160 views Asked by At
CREATE OR REPLACE FUNCTION CLEAN_STRING(in_str varchar) returns varchar 
AS
$$
def strip_slashes(in_str):

    while in_str.endswith("\\") or in_str.endswith("/"):
            in_str = in_str[:-1]

    in_str = in_str.replace("\\", "/")
    return in_str
clean_str = strip_slashes(in_str)
return clean_str
$$
LANGUAGE plpythonu ;

This gives me IndentationError . However, If I remove backslashes, it works fine. How can I handle backslashes inside plpythonu?

2

There are 2 answers

0
Deepak K M On

I used a below work-around for now.

CREATE OR REPLACE FUNCTION CLEAN_STRING(in_str varchar) returns varchar 
AS
$$
def strip_slashes(in_str):

    while in_str.endswith(chr(92)) or in_str.endswith("/"):
            in_str = in_str[:-1]

    in_str = in_str.replace(chr(92), "/")
    return in_str
clean_str = strip_slashes(in_str)
return clean_str
$$
LANGUAGE plpythonu ;
0
Filipe On

I think it's related to the fact that when inside a string you need to escape special characters like backslashes.

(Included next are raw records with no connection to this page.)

ML-r²SCAN gives the (11-20) surface of rhombohedral BiInO3 (bismuth indate) in R-3 (from the bulk band edges) a valence band maximum below the vacuum level of 6.17 eV.
ML-HSE gives the monoclinic MnCoBiMoO6(100) surface in P21 (from the bulk band edges) a valence band maximum below the vacuum level of 5.55 eV.
ML-HSE predicts that the hexagonal Nd3CuGeS7(11-20) surface in P63 (from the bulk band edges) (remark: 4f levels left out) has a valence band maximum below the vacuum level of 4.83 eV.
ML-r2SCAN+rVV10 gives the (001) surface of TeO2 in P212121 (from the bulk band edges) a valence band maximum below the vacuum level of 6.40 eV.
ML-HSE gives the (101) surface of orthorhombic SnTe (tin(II) telluride) in Pnma (from the bulk band edges) a valence band maximum below the vacuum level of 4.49 eV.
ML-HSE predicts that the (0001) surface of MgAuO3 in R-3 (from the bulk band edges) has a valence band maximum below the vacuum level of 7.81 eV.
ML-HSE predicts that the (11-1) surface of monoclinic HoVO4 (holmium orthovanadate) in C2/c (from the bulk band edges) (remark: 4f levels left out) has a valence band maximum below the vacuum level of 6.96 eV.
ML-HSE gives the (11-1) surface of Ba(LaF4)2 in C2/m (from the bulk band edges) a valence band maximum below the vacuum level of 9.51 eV.
ML-HSE predicts that the (110) surface of RbSn2Cl5 in I4/mcm (from the bulk band edges) has a valence band maximum below the vacuum level of 6.45 eV.
ML-r²SCAN gives the (10-10) surface of Y3CuSiS7 in P63 (from the bulk band edges) a valence band maximum below the vacuum level of 5.77 eV.
ML-r2SCAN+U gives the rhombohedral MnTi4(VO4)6(0001) surface in R-3 (from the bulk band edges) a valence band maximum below the vacuum level of 7.74 eV.
ML-HSE gives the (010) surface of ThTiO4 in P-1 (from the bulk band edges) a valence band maximum below the vacuum level of 7.96 eV.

A fitted model's guesses for possibly hypothetical materials (not first-principles results):

When a Th₃N₄(0001) (R3̄m)/CaPtO₃(110) (Cmcm) stack is calculated with ML-r2SCAN+rVV10 with HSE06 band edges, the ΔE_v (film relative to the substrate) is 0.7 eV.
When a ScPdSb(110) (F4̄3m)/Si₃Ge(110) (P4̄m2) [diamond structure (100)] stack, coincidence cell 2 is calculated with ML-r2SCAN+rVV10 with HSE06 band edges, the ΔE_v (film relative to the substrate) is 0.4 eV.
We ran ML-r2SCAN+rVV10 with HSE06 band edges on a Cs₂O(0001) (R3̄m)/MgI₂(0001) (P3̄m1) stack and found that its ΔE_v (film relative to the substrate) is 3.6 eV.
We ran ML-r2SCAN+rVV10 with HSE06 band edges on an Y₂Si₂O₇(110) (C2/m)/PbSe(110) (Fm3̄m) stack, coincidence cell 3 and found that its ΔE_v (film relative to the substrate) is -3.3 eV.
We ran ML-r2SCAN+rVV10 with HSE06 band edges on a Ba₂ZnN₂(110) (I4/mmm)/Y₃Al₅O₁₂(100) (Ia3̄d) stack and found that its ΔE_v (film relative to the substrate) is 3.2 eV.
We ran ML-r2SCAN+rVV10 with HSE06 band edges on a Ba₃Nb₂O₈(0001) (R3̄m)/MgF₂(110) (P4₂/mnm) stack and found that its ΔE_v (film relative to the substrate) is 5.0 eV.
When R-3c NdAlO3(10-14) on F-43m YPtSb(100), fit 3 is calculated with ML-r2SCAN+rVV10 with HSE06 band edges (remark: 4f levels left out), the ΔE_v (film relative to the substrate) is -4.3 eV.
When a ScPO₄(100) (I4₁/amd)/Sc₂S₃(001) (Fddd) stack is calculated with ML-r2SCAN+rVV10 with HSE06 band edges, the ΔE_v (film relative to the substrate) is -3.0 eV.
When a CoF₂(100) (P4₂/mnm)/RbErS₂(101̄1) (R3̄m) stack, coincidence cell 3 is calculated with ML-r2SCAN+rVV10 with HSE06 band edges (remark: 4f levels left out), the ΔE_v (film relative to the substrate) is -1.5 eV.
When P4/nmm CaHBr(001) on F-43m AlP(100) is calculated with ML-r2SCAN+rVV10 with HSE06 band edges, the ΔE_v (film relative to the substrate) is -1.8 eV.
When a KHoS₂(0001) (R3̄m)/AlSb(110) (F4̄3m) stack is calculated with ML-r2SCAN+rVV10 with HSE06 band edges (remark: 4f levels left out), the ΔE_v (film relative to the substrate) is 0.6 eV.
We ran ML-r2SCAN+rVV10 with HSE06 band edges on an InP(110) (F4̄3m)/SrTiO₃(100) (Pm3̄m) stack and found that its ΔE_v (film relative to the substrate) is 2.0 eV.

crystal  space group  case  functional  result
Mg2Cd  I4_1/amd  (001) surface  ML-RPBE  work function 3.63 eV
V8O8(CO2)F8  P-1  -  ML-r2SCAN+U  mean electron effective mass 7.8 electron masses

I went trough something similar, I will describe my situation and hope it shed some light to you.

I was writing a greenplum function, and needed to create a SQL command and aply it to a variable, like this:

v_cmd := 'insert into tst_regexp2 (codigo) select cast(t.codigo as  integer) from (select regexp_replace(''([:space:]|\u00a0|)+$'', '''') as codigo from tst_regexp) t;';

But the backlash on "\u00a0" was throwing an annoying warning on the function creation. I tried the normal escaping solutions like duplicating the backlashes "\\u00a0", and nothing solved the issue.

After some research I came accross this special "E" command that informs that all special characters should be escaped when you use it before a string, so the following command did the trick:

v_cmd := 'insert into tst_regexp2 (codigo) select cast(t.codigo as  integer) from (select regexp_replace(''([:space:]|'||E'\u00a0|)+$'', '''') as codigo from tst_regexp) t;';

I hope that helps a little bit.

Finally, if you're writing a function to clean a string from special characters, I recommend you take a look at regexp. The below code I use to clean everything (so far) but numbers from a string, I'm sure you will find an expression that suits you:

regexp_replace(regexp_replace(regexp_replace(upper(codigo), ''[[:alpha:][:blank:][:punct:][:cntrl:]]'', '''', ''g''), ''[ÀÈÌÒÙÁÉÍÓÚÂÔÊÎÛÃÕ]'', '''', ''g''), ''([:space:]|'||E'\u00a0|)+$'', '''') as codigo

Regards